Cotton prices edged down in January, according to the U.S. Department of Agriculture. The seven-market U.S. average cotton spot price fell from $0.591 per pound on Dec. 31 to $0.584 on Jan. 30, a 1.3% decline.
Though demand for cotton has being revived by the lower prices, there still remains tremendous downward price pressure from the worldwide cotton glut.
Cotton stocks are projected to reach a new record in the current season, rising 6 percent to 108.6 million bales. Global cotton mill use for 2014-2015, on the other hand, is forecast to rise by only 3 percent above last year, to 112.2 million bales.
China has begun to release large portions of the cotton reserves it stockpiled during the buying program it implemented for several years to support prices. In September 2014, the Chinese government stopped buying cotton from farmers for national reserves, opting instead to give direct subsidies to farmers, and to reduce cotton import quotas in order to stimulate demand for domestic fiber.
India, the world’s second largest exporter, has recently surpassed China in cotton production as acreage there remains stable to slightly up. India’s acreage plans for 2015/2016 will have significant impact on global production and prices given its limited warehousing capabilities.
Global cotton trade is expected to decline for the second consecutive season, to 34 million bales, 16 percent below the prior season.

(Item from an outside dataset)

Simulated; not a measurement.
{"formula": "VFeRuAl", "space_group": "F-43m", "property": "plasma frequency and Fermi velocity", "method": {"name": "r²SCAN", "program": "The DFT code and BoltzTraP2 26.3.1", "known_error": "In our tests on 28 metals, its plasma frequencies missed the measured ones by 13% in the median and were mostly too high, most of all in the magnets Fe and FeSn, at 1.7 and 2.6 times the measured."}, "notes": ["BoltzTraP2 interpolated the bands from 328 irreducible k-points. The sums over the Fermi surface are at 300 K, without spin–orbit coupling. The plasma frequency is Drude's, unscreened. All electrons are taken to have one mean free path λ, which isn't calculated. Correlations that make electrons heavier are left out.", "The remaining notes are on the crystal's structure and ground state.", "r²SCAN puts the magnetic metals Cr, Fe and Co too low in energy beside many of their compounds, so one that has been made can seem unstable, most of all where that element is among its competing phases."], "caution": "Some of these results are doubtful; see the notes after them.", "values": {"plasma_frequency_eV": 0.92, "rms_fermi_velocity_1e5_m_per_s": 2.53, "resistivity_times_mean_free_path_1e-16_ohm_m2": 154}, "structure": {"cell": {"a": 5.827}, "sites": [["V", "4a", 0, 0, 0], ["Fe", "4c", 0.25, 0.25, 0.25], ["Ru", "4d", 0.75, 0.75, 0.75], ["Al", "4b", 0.5, 0.5, 0.5]], "relaxed_in": "r²SCAN", "starting_structure": "a calculated one from the Open Quantum Materials Database"}, "ground_state": {"method": "r²SCAN", "program": "dft", "energy_above_hull_meV_per_atom": 30, "magnetic_order": "none"}, "notes_on_the_results": {"notes": ["On their own k-mesh, these sums have 0.062 states per eV and atom at the Fermi level.", "In this method it has few carriers, whose number rests on a slight overlap of the bands, so these figures are only rough.", "The remaining notes are on the crystal's structure and ground state.", "The ground state's bands, in r²SCAN, touch or overlap only slightly, and that functional can close a real gap."]}, "run_times": {"this_property": ["r²SCAN single point with band energies, 5 runs (4 atoms, 1,024 k-points): from 7 s (bands at 56 k-points) to 11 s (bands at 320 k-points) on 4 vCPUs (AMD EPYC), summing to 49 s.", "BoltzTraP2, band interpolation and Boltzmann transport, 3 runs (4 atoms, 4 bands): from 3 s (56 irreducible k-points) to 4 s (328 irreducible k-points) on 4 vCPUs (AMD EPYC), summing to 11 s.", "Together these used 4.0 vCPU-minutes."]}}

The latest USDA cotton projections for 2014/15 indicate that global cotton production will be 119 million bales, slightly below the prior season as yield reduction is expected to more than offset increased planted area. Last month, the U.S. cotton crop forecast was increased slightly to 16.1 million bales, 3.1 million bales above the 2013 crop. China’s crop forecast was estimated at 30 million bales, down by almost 3 million from last year.